_PROVIDED TEXT_

Start of Block

6 New Books to Read This Fall

Covers of Conjure Women by Afia Atakora, Hello Darkness, My Old Friend by Sanford D. Greenberg, Trouble the Saints by Alaya Dawn Johnson, Homeland Elegies by Ayad Akhtar, Daddy by Emma Cline, Just Us by Claudia Rankine, in Columbia Magazine fall 2020 issue

 

Trouble the Saints

By Alaya Dawn Johnson '04CC

Phyllis LeBlanc, a Black woman living in Harlem on the cusp of World War II, has two distinctive qualities that earn her a job as an assassin for a notorious mob boss: she has superhuman knife skills, and she is sufficiently light-skinned to pass for white. But when LeBlanc reconnects with a lost love, an Indian-American man working as a police informant, she has to make difficult choices about the kind of life she wants to live. Alaya Dawn Johnson’s powerful novel is a period piece imbued with fantasy and magical realism. But her vivid portrayal of the ugliness and violence of racism is all too relevant to the real world of today. 

 

Hello Darkness, My Old Friend

By Sanford D. Greenberg '62CC, '67BUS 

As a Columbia junior, Sanford D. Greenberg — a scholarship student from a working-class Buffalo family — thought he’d already overcome his share of obstacles. But then a bout with glaucoma left him blind. Greenberg was ready to give up; but with grit, determination, and some help from his dear friend Art Garfunkel ’65CC, he went on to earn graduate degrees at Harvard and Oxford, serve as a White House Fellow under Lyndon Johnson, and build a successful career in business and philanthropy.  In his inspiring new memoir — with an introduction by Garfunkel and a foreword by Ruth Bader Ginsburg ’59LAW, ’94HON — Greenberg recounts stories from his full and fascinating life. 

 

Daddy 

By Emma Cline '13SOA 

Emma Cline’s mega-best-selling debut, The Girls, was about young women in search of a father figure, which they found in a Manson Family–like cult. Now, in her new book of short stories, Cline turns her lens on fathers themselves. Many of the stories are narrated by fathers — a formerly abusive man hosting his grown children for an awkward holiday, a distracted and estranged dad picking up his entitled son after he is kicked out of boarding school, a young farm worker watching his relationship with his pregnant girlfriend fall apart. Cline again proves herself a keen observer of society and of families, and a master of gorgeous, evocative, surprising prose.

End of Block

_TASK REQUIREMENTS_
(a) Using the fall book list, explain why Phyllis LeBlanc gets work as an assassin for a mob boss in Trouble the Saints.
(b) According to the fall book list, who wrote the foreword to Sanford D. Greenberg's memoir?

_EXTRACTED DATA_

Start of Block

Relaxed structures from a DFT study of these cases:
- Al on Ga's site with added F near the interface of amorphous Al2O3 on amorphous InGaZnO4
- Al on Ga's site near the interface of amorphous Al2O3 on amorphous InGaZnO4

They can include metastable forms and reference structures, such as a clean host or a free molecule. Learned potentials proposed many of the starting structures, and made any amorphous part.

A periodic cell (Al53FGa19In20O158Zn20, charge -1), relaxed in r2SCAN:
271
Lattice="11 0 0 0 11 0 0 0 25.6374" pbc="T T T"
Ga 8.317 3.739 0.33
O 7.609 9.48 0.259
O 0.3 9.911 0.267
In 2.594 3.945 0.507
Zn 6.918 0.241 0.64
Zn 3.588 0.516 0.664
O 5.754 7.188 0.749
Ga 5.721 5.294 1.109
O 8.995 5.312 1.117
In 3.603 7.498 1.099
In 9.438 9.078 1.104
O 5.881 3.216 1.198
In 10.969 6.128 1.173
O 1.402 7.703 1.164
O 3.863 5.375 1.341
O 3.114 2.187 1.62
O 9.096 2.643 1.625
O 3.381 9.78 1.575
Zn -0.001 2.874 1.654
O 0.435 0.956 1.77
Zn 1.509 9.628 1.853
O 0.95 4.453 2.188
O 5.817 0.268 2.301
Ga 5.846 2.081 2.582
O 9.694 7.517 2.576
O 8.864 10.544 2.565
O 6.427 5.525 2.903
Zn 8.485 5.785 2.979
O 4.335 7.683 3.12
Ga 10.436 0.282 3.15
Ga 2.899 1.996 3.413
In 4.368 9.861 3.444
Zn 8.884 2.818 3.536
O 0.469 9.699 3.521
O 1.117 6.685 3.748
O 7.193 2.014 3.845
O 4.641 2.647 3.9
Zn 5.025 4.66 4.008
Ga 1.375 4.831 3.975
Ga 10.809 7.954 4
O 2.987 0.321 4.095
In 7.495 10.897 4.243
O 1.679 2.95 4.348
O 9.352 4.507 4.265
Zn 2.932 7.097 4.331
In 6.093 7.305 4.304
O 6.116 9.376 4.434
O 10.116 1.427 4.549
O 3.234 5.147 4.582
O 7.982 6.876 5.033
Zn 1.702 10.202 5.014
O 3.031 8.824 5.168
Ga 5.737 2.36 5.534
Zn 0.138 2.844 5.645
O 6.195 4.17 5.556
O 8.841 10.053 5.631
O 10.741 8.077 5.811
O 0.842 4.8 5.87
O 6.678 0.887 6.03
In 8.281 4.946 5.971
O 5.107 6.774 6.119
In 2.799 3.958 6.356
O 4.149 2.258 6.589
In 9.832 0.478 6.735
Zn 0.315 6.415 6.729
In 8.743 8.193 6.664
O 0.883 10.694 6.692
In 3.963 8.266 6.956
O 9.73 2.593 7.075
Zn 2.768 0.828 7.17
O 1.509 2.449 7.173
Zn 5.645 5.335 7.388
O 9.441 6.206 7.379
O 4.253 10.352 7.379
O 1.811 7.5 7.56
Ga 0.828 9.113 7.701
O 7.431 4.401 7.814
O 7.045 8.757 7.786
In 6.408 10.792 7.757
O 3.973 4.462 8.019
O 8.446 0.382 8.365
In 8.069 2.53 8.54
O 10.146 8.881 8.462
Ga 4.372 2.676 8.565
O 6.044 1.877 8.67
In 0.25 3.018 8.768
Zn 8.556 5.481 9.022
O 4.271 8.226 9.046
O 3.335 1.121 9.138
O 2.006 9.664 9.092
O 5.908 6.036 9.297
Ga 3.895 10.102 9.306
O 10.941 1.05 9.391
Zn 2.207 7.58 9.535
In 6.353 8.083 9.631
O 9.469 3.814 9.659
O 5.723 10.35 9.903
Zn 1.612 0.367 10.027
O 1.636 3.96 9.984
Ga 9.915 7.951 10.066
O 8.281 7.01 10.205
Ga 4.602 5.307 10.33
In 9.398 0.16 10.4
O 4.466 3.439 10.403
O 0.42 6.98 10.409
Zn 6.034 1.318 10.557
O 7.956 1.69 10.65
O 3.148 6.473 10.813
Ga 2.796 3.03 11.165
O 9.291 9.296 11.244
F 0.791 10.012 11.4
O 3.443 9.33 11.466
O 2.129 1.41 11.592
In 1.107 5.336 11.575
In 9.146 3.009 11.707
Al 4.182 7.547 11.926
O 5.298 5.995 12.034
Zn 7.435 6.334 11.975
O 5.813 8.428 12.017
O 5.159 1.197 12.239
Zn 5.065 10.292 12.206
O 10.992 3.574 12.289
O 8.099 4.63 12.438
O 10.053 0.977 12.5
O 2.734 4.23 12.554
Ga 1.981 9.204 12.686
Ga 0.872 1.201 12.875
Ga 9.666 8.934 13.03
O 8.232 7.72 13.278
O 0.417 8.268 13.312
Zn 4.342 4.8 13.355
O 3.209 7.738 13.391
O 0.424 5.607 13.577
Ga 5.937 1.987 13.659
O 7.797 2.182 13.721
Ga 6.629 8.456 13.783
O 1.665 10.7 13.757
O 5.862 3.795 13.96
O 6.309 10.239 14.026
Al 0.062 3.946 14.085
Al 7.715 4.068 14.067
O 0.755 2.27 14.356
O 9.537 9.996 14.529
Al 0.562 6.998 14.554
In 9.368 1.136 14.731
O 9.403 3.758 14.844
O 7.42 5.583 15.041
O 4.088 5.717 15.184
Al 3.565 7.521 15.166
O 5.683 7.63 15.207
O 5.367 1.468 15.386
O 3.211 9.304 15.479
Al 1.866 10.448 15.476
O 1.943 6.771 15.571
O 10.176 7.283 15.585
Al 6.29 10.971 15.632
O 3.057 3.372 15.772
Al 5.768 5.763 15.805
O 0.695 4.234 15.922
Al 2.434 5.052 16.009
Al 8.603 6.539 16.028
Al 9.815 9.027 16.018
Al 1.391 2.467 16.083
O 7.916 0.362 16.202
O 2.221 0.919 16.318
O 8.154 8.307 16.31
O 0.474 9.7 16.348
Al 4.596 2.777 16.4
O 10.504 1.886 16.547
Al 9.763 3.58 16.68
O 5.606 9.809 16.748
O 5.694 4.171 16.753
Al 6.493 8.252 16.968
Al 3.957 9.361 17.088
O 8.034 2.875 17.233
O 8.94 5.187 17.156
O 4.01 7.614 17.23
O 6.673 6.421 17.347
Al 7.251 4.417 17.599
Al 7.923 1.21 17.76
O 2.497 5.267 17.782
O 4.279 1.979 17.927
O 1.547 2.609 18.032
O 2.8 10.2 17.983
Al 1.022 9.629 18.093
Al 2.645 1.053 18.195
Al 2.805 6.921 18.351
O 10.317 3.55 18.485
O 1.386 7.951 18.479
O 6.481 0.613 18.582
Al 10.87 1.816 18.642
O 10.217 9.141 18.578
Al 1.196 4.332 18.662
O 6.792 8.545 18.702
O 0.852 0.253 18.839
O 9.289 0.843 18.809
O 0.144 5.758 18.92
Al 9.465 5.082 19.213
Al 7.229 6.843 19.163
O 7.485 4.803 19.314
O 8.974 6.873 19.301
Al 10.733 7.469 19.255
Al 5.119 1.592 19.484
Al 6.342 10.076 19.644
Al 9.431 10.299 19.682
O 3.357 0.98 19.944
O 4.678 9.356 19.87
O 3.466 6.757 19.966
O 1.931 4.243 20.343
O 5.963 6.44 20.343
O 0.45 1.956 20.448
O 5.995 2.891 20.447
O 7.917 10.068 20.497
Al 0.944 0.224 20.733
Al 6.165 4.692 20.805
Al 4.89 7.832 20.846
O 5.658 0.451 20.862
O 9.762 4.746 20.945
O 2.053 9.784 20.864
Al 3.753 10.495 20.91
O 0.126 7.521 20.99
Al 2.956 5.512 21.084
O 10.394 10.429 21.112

End of Block
Start of Block

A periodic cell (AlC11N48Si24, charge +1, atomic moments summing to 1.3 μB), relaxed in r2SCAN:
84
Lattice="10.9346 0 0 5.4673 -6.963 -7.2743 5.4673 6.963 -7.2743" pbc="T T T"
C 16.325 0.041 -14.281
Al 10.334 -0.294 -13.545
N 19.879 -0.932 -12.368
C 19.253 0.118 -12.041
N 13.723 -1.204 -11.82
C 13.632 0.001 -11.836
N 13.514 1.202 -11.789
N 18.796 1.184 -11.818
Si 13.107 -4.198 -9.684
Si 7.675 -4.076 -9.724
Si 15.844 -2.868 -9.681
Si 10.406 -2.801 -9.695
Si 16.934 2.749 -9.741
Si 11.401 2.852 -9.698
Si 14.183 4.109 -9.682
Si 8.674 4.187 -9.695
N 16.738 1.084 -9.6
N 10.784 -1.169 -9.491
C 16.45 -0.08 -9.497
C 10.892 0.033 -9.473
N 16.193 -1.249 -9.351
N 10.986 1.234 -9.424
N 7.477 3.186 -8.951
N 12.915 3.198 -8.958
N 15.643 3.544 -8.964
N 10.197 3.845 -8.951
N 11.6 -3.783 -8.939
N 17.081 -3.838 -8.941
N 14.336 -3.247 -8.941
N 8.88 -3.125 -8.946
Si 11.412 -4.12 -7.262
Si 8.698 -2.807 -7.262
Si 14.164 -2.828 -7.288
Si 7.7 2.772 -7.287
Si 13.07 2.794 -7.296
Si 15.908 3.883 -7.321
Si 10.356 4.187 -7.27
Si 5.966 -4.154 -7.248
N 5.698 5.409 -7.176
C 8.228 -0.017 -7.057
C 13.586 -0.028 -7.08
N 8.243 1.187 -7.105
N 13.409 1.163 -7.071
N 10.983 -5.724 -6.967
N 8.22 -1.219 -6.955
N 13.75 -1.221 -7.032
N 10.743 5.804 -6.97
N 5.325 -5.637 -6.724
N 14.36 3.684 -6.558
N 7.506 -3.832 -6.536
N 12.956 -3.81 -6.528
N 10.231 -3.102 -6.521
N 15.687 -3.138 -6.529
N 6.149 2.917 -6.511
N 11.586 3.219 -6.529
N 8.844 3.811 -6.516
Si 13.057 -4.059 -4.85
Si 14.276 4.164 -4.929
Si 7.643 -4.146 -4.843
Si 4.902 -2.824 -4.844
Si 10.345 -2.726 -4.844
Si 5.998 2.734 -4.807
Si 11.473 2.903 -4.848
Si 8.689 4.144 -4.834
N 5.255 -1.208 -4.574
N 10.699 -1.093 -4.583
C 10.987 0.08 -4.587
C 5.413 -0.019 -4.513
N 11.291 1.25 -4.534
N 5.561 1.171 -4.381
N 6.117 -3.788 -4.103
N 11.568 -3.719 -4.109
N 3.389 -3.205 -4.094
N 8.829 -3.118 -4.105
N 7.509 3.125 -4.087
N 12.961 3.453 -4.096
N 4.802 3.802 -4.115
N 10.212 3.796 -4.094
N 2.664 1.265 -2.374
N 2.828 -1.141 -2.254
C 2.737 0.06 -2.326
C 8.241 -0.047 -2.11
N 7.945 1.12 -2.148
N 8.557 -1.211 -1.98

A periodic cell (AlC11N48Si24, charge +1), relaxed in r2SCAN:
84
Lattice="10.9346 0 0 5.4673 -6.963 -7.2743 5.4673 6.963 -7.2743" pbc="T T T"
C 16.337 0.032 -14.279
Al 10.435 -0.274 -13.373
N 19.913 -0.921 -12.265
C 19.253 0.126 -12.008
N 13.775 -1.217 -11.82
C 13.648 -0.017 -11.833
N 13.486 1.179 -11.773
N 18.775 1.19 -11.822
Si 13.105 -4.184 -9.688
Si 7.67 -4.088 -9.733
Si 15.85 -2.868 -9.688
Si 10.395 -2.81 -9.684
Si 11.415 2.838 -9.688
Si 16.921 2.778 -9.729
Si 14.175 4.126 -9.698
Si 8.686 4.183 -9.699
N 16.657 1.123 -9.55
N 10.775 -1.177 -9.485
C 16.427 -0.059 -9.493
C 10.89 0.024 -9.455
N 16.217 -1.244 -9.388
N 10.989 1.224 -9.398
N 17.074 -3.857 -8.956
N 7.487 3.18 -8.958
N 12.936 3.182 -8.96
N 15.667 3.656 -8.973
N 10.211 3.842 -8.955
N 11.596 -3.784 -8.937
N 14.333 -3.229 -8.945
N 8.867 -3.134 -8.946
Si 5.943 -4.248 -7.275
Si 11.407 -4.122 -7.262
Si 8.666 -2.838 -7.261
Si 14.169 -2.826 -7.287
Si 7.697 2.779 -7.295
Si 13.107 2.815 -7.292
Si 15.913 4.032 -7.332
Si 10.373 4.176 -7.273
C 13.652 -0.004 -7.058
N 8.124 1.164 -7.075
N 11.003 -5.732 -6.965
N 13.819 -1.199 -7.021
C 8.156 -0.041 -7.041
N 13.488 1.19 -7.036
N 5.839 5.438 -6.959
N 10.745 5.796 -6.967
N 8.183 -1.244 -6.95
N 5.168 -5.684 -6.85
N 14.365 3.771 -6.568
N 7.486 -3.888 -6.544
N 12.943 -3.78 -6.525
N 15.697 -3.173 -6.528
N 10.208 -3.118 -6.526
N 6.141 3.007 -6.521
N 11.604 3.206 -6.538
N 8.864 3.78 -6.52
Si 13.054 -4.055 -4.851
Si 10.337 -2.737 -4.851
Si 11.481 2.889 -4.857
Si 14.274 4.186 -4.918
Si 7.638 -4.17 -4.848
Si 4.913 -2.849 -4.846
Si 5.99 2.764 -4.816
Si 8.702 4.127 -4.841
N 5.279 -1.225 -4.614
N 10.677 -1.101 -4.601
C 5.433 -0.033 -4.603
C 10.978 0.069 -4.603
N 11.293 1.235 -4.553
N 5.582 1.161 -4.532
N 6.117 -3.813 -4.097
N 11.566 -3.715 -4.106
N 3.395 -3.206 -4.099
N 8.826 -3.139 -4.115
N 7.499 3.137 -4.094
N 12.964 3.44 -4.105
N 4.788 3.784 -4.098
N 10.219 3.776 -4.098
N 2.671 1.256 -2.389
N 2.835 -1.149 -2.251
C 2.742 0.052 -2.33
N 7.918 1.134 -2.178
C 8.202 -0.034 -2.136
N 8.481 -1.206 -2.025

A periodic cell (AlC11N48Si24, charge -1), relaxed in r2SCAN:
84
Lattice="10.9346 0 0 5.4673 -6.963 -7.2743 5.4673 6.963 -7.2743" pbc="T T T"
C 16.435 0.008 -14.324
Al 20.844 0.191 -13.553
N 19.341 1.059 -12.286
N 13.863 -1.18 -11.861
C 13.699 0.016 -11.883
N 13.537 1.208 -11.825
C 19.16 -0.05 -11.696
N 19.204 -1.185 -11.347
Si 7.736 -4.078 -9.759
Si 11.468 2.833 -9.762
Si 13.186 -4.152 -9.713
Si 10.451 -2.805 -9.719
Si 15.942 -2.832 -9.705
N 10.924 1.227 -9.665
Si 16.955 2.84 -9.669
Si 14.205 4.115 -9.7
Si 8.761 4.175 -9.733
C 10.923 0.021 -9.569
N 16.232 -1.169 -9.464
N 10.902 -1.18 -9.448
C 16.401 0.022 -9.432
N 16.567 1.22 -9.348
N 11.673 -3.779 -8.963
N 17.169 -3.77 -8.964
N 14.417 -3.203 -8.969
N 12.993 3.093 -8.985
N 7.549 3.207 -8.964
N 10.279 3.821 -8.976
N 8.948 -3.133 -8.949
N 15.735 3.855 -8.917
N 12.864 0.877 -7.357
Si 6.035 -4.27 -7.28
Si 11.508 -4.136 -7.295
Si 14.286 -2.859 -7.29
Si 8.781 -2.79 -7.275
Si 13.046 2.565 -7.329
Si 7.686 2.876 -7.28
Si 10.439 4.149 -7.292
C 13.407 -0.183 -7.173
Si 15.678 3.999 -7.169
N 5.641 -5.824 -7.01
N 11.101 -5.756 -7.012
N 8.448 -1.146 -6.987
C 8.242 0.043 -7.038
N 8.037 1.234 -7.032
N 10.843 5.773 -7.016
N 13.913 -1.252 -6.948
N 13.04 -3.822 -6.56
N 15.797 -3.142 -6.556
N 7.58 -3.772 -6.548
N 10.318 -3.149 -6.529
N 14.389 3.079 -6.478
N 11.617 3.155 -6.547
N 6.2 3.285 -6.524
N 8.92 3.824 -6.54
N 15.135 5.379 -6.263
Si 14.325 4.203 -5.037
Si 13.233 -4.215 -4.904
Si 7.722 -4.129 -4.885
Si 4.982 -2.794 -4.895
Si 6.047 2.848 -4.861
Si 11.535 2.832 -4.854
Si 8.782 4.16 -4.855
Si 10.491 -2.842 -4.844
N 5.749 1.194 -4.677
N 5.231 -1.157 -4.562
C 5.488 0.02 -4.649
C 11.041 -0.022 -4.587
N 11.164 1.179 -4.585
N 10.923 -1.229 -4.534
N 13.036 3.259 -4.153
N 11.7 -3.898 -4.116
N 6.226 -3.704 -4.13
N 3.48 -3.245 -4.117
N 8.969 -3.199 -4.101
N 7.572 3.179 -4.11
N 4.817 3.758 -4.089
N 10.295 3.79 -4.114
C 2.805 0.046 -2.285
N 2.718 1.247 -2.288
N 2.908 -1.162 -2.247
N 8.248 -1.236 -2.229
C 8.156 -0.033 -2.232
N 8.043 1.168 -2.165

End of Block

_ANSWERS_
(a) She has two qualities that earn her the job. She has superhuman knife skills, and she is light-skinned enough to pass for white.

(b) Ruth Bader Ginsburg wrote the foreword.